A Dancer in the Dust
A Novel
-
- $9.99
-
- $9.99
Publisher Description
This “beautifully written and elegantly plotted” thriller from the Edgar Award–winning author of The Chatham School Affair is “one of his best ever” (The Globe and Mail, Toronto).
Twenty years ago, Ray Campbell was a well-intentioned aid worker dedicated to improving conditions in Lubanda, a newly independent African country. Now a cautious risk-management consultant, he is forced to reconsider that year of living dangerously when an old friend is found murdered in a New York alley. Signs suggest that this recent tragedy is rooted in a more distant one—that of Martine Aubert, the only woman Ray ever loved, whose fate he’d sealed with a grievous mistake: “In Rupala, twenty years before, I had rolled the dice for a woman who was not even present at the table, and how on the outcome of that toss, a braver and more knowing heart than mine had been forfeited.”

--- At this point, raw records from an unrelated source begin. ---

Computed values

WC gives Li3Cd3Ag6Sn4 intermetallic in Cm, monoclinic (remark: doubtful: it includes the strain energy of another functional's geometry) an energy of mixing ΔE_mix (reference states: Li3Ag3Sn2 and Cd3Ag3Sn2, both in space group Pmm2) of -31.10 meV per atom.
Simulation summary

Calculations on Pmmn TaNi3(001) on P63/mmc BN(0001) with r2SCAN+rVV10 yield a shortest interatomic distance across the interface of 2.11 Å and an interface dipole of 1.23 eV.

Calculations on the BaF$_{2}$(111)–Ni(001) interface with r2SCAN+rVV10 with HSE06 band edges yield a Schottky barrier Φ$_{n}$ of 3.38 eV.

With HSE06 with spin–orbit coupling, we obtain for In0.0625Al0.625Ga0.3125N/GaN on GaN(0001) a conduction band offset ΔE$_{c}$ (positive if lower in In$_{0.0625}$Al$_{0.625}$Ga$_{0.3125}$N) of -0.521 eV, a theoretical E$_{g}$(In$_{0.0625}$Al$_{0.625}$Ga$_{0.3125}$N) of 4.174 eV and a theoretical E$_{g}$(GaN) of 3.223 eV.

With r2SCAN+rVV10, we obtain for an YB$_{4}$(001)/CoSi(100) junction a work of separation of 3.02 J/m^2, a shortest interatomic distance across the interface of 2.51 Å and a junction contact potential of -1.19 eV.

According to PET-OMat-S+D3(BJ) (machine-learned potential), Ga8Te4Se3S (P3m1) (remark: doubtful: the cell and its end members may not have kept one structure) has a Ga2TeSe–Ga2TeS mixing energy (P-6m2 endmembers as reference) of 1.511 meV/atom.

DFT results

Mn3Ga in Fm-3m; LAK (remark: not the ground state); density of electronic states g(E) within roughly 0.2 eV on either side of the Fermi level 0.865 states/eV per atom; average vF 3.754 10⁵ m/s; spin polarisation near the Fermi level -60.23 %; largest local magnetic moment (spin contribution) 3.880 μB [measured: Mn3Ga (D0_22, I4/mmm): ordered moment = 3.29 μB (for Mn, 2b site, total magnitude, tilted 21 deg from c-axis, neutron diffraction)]
Pt₂Au₃ in R3̄m, no. 166, at p = 8 GPa; WC; density of electronic states g(E) within roughly 0.2 eV on either side of the Fermi level 0.446 states/eV per atom
NiZn₂Al in P6₃/mmc, no. 194; DFT (PBEsol); density of electronic states g(E) within roughly 0.2 eV on either side of the Fermi level 0.257 states/eV per atom
CaZnGe in P6₃/mmc, no. 194; WC; density of electronic states g(E) within roughly 0.2 eV on either side of the Fermi level 0.210 states/eV per atom; G_VRH 46.03 GPa; aggregate Young's modulus Y (VRH) 110.2 GPa; c11 159.8 GPa; c12 39.39 GPa; c13 34.48 GPa
Co₄AgAl₅ in P4/mmm, no. 123; DFT (PBEsol); density of electronic states g(E) within roughly 0.2 eV on either side of the Fermi level 0.478 states/eV per atom; spin polarisation near the Fermi level 13.37 %; G_VRH 79.41 GPa; aggregate Young's modulus Y (VRH) 204.8 GPa; c11 271.9 GPa; c12 94.59 GPa
MoNi₃ in P6₃/mmc, no. 194; DFT (r2SCAN); density of electronic states g(E) within roughly 0.2 eV on either side of the Fermi level 0.972 states/eV per atom; G_VRH 98.89 GPa; aggregate Young's modulus Y (VRH) 262.2 GPa; relative energy vs. the Pmmn polymorph 63.53 meV/atom; Poisson's ratio (Voigt–Reuss–Hill average) 0.326; vL (polycrystal) 6.263 km/s
ScTa₂Ga₄ in I4/mmm, no. 139; DFT (PBEsol); density of electronic states g(E) within roughly 0.2 eV on either side of the Fermi level 0.390 states/eV per atom
rock-salt YSe in Fm3̄m, no. 225, ε_[001] = -0.8%, uniaxial; DFT (LDA); density of electronic states g(E) within roughly 0.2 eV on either side of the Fermi level 0.472 states/eV per atom; average vF 8.738 10⁵ m/s; strain energy 0.996 meV/atom; longitudinal stress in uniaxial tension (+) or compression (−) -1.857 GPa
Rb₂CuNiCl₆ in P3̄m1, no. 164, +2% (0001) biaxial strain, out-of-plane dimension fixed; DFT (PBEsol) (remark: doubtful: the average over energy may be far from the value at the Fermi level itself, and can even change the other way); density of electronic states g(E) within roughly 0.2 eV on either side of the Fermi level 0.792 states/eV per atom
CaPtAs₂ in Cmcm, no. 63; DFT (r2SCAN); density of electronic states g(E) within roughly 0.2 eV on either side of the Fermi level 0.295 states/eV per atom
Mo₂VSi₂ in P4/mbm, no. 127; LAK; density of electronic states g(E) within roughly 0.2 eV on either side of the Fermi level 0.651 states/eV per atom
Ti₄O₅ in I4/m, no. 87, +3% [001] uniaxial strain, lateral dimensions fixed; GFN1-xTB (tight binding); density of electronic states g(E) within roughly 0.2 eV on either side of the Fermi level 2.360 states/eV per atom; strain energy 5.474 meV/atom; longitudinal stress in uniaxial tension (+) or compression (−) 4.697 GPa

Calculated properties

crystal & system & theory & remark & ¹⁷O quadrupolar coupling constant C_Q [MHz] \\
\hline
reduced-density amorphous InGaZnO4 (ρ = 5.53 g cm⁻³) & O atom (bonded to 1 In, 1 Ga and 1 Zn at 1.87 to 2.05 Å), non-defective cell, melt-quench realization 1 & r²SCAN with semicore states & such values missed their lab check; a learned potential made the glass & -2.30 \\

{"formula": "tetragonal Sr2MgPd3Sn4", "sg": "P-4m2, No. 115", "xc": "r²SCAN", "imaginary part of the interband dielectric function at 3 eV": 6.6, "imaginary part of the interband dielectric function at 5 eV": 5.5}
{"formula": "Ca2PtCu3Al4", "sg": "P-4m2", "xc": "r²SCAN", "imaginary part of the interband dielectric function at 3 eV": 4.9, "imaginary part of the interband dielectric function at 5 eV": 5.5}
{"formula": "orthorhombic Ca3RhSi3", "sg": "Cmcm, No. 63", "xc": "r²SCAN", "imaginary part of the interband dielectric function at 3 eV": 8.8, "imaginary part of the interband dielectric function at 5 eV": 7.4}
{"formula": "HgSnBi2", "sg": "R-3m", "xc": "r²SCAN+rVV10", "imaginary part of the interband dielectric function at 3 eV": 4.0, "imaginary part of the interband dielectric function at 5 eV": 1.5}
{"formula": "tetragonal MgZrIr2", "sg": "P4/mmm, No. 123", "xc": "r²SCAN", "imaginary part of the interband dielectric function at 0.5 eV": 36, "imaginary part of the interband dielectric function at 0.75 eV": 46, "imaginary part of the interband dielectric function at 1 eV": 41, "imaginary part of the interband dielectric function at 1.25 eV": 39, "imaginary part of the interband dielectric function at 1.5 eV": 35, "imaginary part of the interband dielectric function at 2 eV": 26}
{"formula": "Ca3Cu4Al2", "sg": "C2/m", "xc": "r²SCAN", "imaginary part of the interband dielectric function at 3 eV": 3.8, "imaginary part of the interband dielectric function at 5 eV": 5.4}
{"formula": "cubic Ti3ZnN", "sg": "Pm-3m, No. 221", "xc": "r²SCAN", "imaginary part of the interband dielectric function at 0.5 eV": 26, "imaginary part of the interband dielectric function at 0.75 eV": 27, "imaginary part of the interband dielectric function at 1 eV": 20, "imaginary part of the interband dielectric function at 1.25 eV": 18, "imaginary part of the interband dielectric function at 1.5 eV": 25, "imaginary part of the interband dielectric function at 2 eV": 23}
{"formula": "orthorhombic ErSi (erbium monosilicide)", "sg": "Pnma, No. 62", "xc": "r²SCAN", "imaginary part of the interband dielectric function at 0.5 eV": 13, "imaginary part of the interband dielectric function at 0.75 eV": 21, "imaginary part of the interband dielectric function at 1 eV": 24, "imaginary part of the interband dielectric function at 1.25 eV": 16, "imaginary part of the interband dielectric function at 1.5 eV": 14, "imaginary part of the interband dielectric function at 2 eV": 13}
Simulation summary

Task: estimate the r²SCANh result for cubic SrTiO3 (Pm-3m).
Answer: total magnetic moment per atom 0.0 μ_B/atom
DFT results

Compound  System  Method  Remark  Quadrupole coupling C_Q of ¹⁷O [MHz]  Field-gradient asymmetry η
a-InGaZnO₄ obtained at a quenching rate of 3 K ps⁻¹  O atom (bonded to 2 Ga and 2 Zn; 3.01 Å from the defect) at interstitial H (charge +1; as a hydroxyl; nearest metals Zn at 2.4 Å, Zn at 2.5 Å, In at 2.7 Å, Ga at 2.7 Å and Zn at 2.8 Å)  r²SCAN  such values missed their lab check; a learned potential made the glass; includes a lasting rearrangement of the glass  -2.88  0.26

Martine Aubert was a white, native Lubandan farmer whose dream for her homeland put her in conflict with fearsome men intent on its so-called development. As Ray returns to Lubanda to investigate the cause of his friend’s murder, he also revisits the passion he’d once felt for Martine and vows, in her memory, to rectify his wrongs.
A Dancer in the Dust is a gripping story of ill-fated love: one man’s love for an extraordinary woman, and one woman’s love for her troubled country.
“Not since John Le Carré’s The Mission Song have I seen such a loving and sorrowful portrait of modern Africa.” —The News & Observer (Raleigh)
PUBLISHERS WEEKLY
New York risk management consultant Ray Campbell, the narrator of this fine if flawed crime novel from Edgar-winner Cook (The Chatham School Affair), worked in the African country of Lubanda for a nonprofit organization 20 years ago as an idealistic young man. The present-day New York murder of Seso Alaya, a Lubandan employed by Campbell then, brings back difficult memories of Africa and, particularly, of the only woman he ever loved, Martine Aubert, a white Lubandan who embraced her country as it was, eschewing contributions of do-gooders. Campbell has never forgiven himself for his inadvertent role in Martine's undoing, and by returning to Lubanda to investigate Seso's murder, he hopes to make amends by helping her beloved homeland. Cook displays an excellent grasp of the culture of African villages and of NGOs, but the constant time-shifting can be dizzying. And his hero's habit of couching a wide range of situations, from love to farming, in terms of risk management theory distracts more than it enlightens.